The center, expected to be completed in 2007, is the first phase of a restoration that will eventually include the Ninth Ave. side of the seminary. Sherrill Hall, the institution’s front door since it was built in the early 1960s, has not held up. The elevators, heating/ventilation/cooling system and the roof will need replacement in three more years. After that, the seminary will need new space for its St. Mark’s Library of historic books and documents, as well as its administration offices and reception space, Burnley said.

The seminary is raising funds to pay for replacing Sherrill Hall and for the long-deferred maintenance of its complex of 19th-century buildings. “We’re trying to treat this necessity as an opportunity,” said Burnley. “We’re working toward a solution that will be as cost effective as the Tutu Center and as positive in the physical impact on the neighborhood,” she said.

The Tutu Center will consist of two large fully wired conference rooms, one with a capacity for 70 persons and the other able to accommodate 100 people. Five smaller meeting rooms, 59 guest rooms and a new kitchen for Hoffman Hall’s 19th-century vaulted and oak-paneled dining room will also be part of the center.

A new double-height glass and steel lobby will be built in Hoffman Hall and will allow passersby on 10th Ave. to see through to the landscaped interior quadrangle of the block, also known as Chelsea Square.

The center will also occupy two adjoining buildings, Eigenbrodt Hall and Chelsea 8-9, whose exteriors are being preserved, cleaned and renovated with new roofs and outdated fire escapes removed. The historic interior plaster moldings, trim and oak wainscoting will be refurbished.

Two existing seminary programs, the Center for Christian Spirituality and the Center for Jewish-Christian Studies and Relations, will be housed in the Tutu Center in addition to two new programs, the Center for Peace and Reconciliation and the Center for Continuing Education.

Archbishop Tutu will visit the seminary for a ribbon-cutting ceremony on Sept. 13.

The project has already benefited the overnight homeless shelter program run by seminary students and Chelsea neighborhood volunteers. Formerly in the basement of Hoffman Hall, the shelter has moved to newly renovated quarters in the basement of the seminary’s five-story residential building for married students at 422 W. 20th St. across from The Close.

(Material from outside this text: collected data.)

Rough figures, taken from calculations and perturbed at random.

The minimum computed energy of the pair at 3.56 Å relative to the pair at its shortest separation (total charge -2) obtained with approximate r2SCAN for an oxygen–titanium divacancy (V(O)–V(Ti)) in rutile titanium dioxide (remark: sensitive to the host's soft mode) is 1.18 eV.
When Mg on Ga's site next to S on N's site in wurtzite GaN (P63mc) is treated with approximate r2SCAN, the minimum computed energy of the pair at 4.54 Å relative to the pair at its shortest separation (total charge 0) is about 0.20 eV.
Result for the C-P pair (C(Ga)–P(N)) in gallium nitride (remark: C_Ga–P_N(+1) can rearrange into a lower defect; C_Ga–P_N can rearrange into a lower defect), approximate r2SCAN level, minimum computed energy of the pair at 4.54 Å relative to the pair at its shortest separation (total charge +1): 1.37 eV.
Entry for B on Be's site next to B on Be's site in wurtzite BeO (P63mc): approximate r2SCAN minimum computed energy of the pair at 3.8 Å relative to the pair at its shortest separation (total charge +2) = -0.4 eV.
The approximate r2SCAN value of the minimum computed energy of the pair at 4.07 Å relative to the pair at its shortest separation (total charge -2) for the N-Sc pair (N(O)–Sc(Hf)) in hafnia (Pca2_1) is about -0.27 eV.
The table lists the approximate r2SCAN minimum computed energy of the pair at 4.23 Å relative to the pair at its shortest separation (total charge -3) for the C-La pair (C(O)–La(Zr)) in ordered Hf0.5Zr0.5O2 (Pc, alloy with ordered site occupancy) as -0.5 eV.
When the F-Zr pair (F(O)–Zr(Hf)) in m-hafnia is treated with approximate r2SCAN, the minimum computed energy of the pair at 4.52 Å relative to the pair at its shortest separation (total charge +1) is -0.1 eV.
For a system consisting of the C-S pair (C(Ga)–S(N)) in gallium nitride, the approximate r2SCAN minimum computed energy of the pair at 4.54 Å relative to the pair at its shortest separation (total charge +2) is about 0.5 eV.
This section concerns the Cl-La pair (Cl(O)–La(Al)) in alpha-aluminum oxide (R-3c), whose minimum computed energy of the pair at 4.33 Å relative to the pair at its shortest separation (total charge +1) in approximate r2SCAN is about 0.65 eV.
Property: minimum computed energy of the pair at 4.16 Å relative to the pair at its shortest separation (total charge 0); system: the N-Zr pair (N(O)–Zr(Al)) in α-aluminum oxide; approximate r2SCAN value: 0.64 eV.
In the case of the F-Sr pair (F(O)–Sr(Hf)) in ferroelectric orthorhombic hafnia, the minimum computed energy of the pair at 4.02 Å relative to the pair at its shortest separation (total charge -1) from approximate r2SCAN is 0.55 eV.
Checked the approximate r2SCAN minimum computed energy of the pair at 3.69 Å relative to the pair at its shortest separation (total charge 0) for the F-La pair (F(O)–La(Zr)) in ordered Hf0.5Zr0.5O2 (Pc, alloy with ordered site occupancy) and got about 0.43 eV.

The shelter’s seven elderly homeless residents now have a large dorm room with twin-size beds — instead of rollout cots — personal storage spaces, a large new bathroom with several sinks and showers, a kitchen and washer/dryers for personal laundry. The new facility required extensive plumbing and electrical upgrading.
General Theological Seminary has operated a homeless shelter since 2000 in cooperation with the city’s Department of Homeless Services, the nonprofit Partnership for the Homeless and Peter’s Place, the drop-in center in St. Vincent de Paul Church on W. 23rd St.

“It’s a lot more comfortable than it was before,” said Jay Hobby-Shippen, a student in his second year of the seminary’s three-year academic program and a volunteer in the homeless program. About half of the 25 volunteers who run the shelter are neighborhood residents and half are seminarians.

The shelter residents, all older than 60, were referred to the seminary by Peter’s Place. Since the federal Section 8 housing subsidy was cut back last year, there has been very little turnover in guests at the shelter, said Hobby-Shippen, a resident of Georgia who was attracted to the seminary because it has a program for the homeless.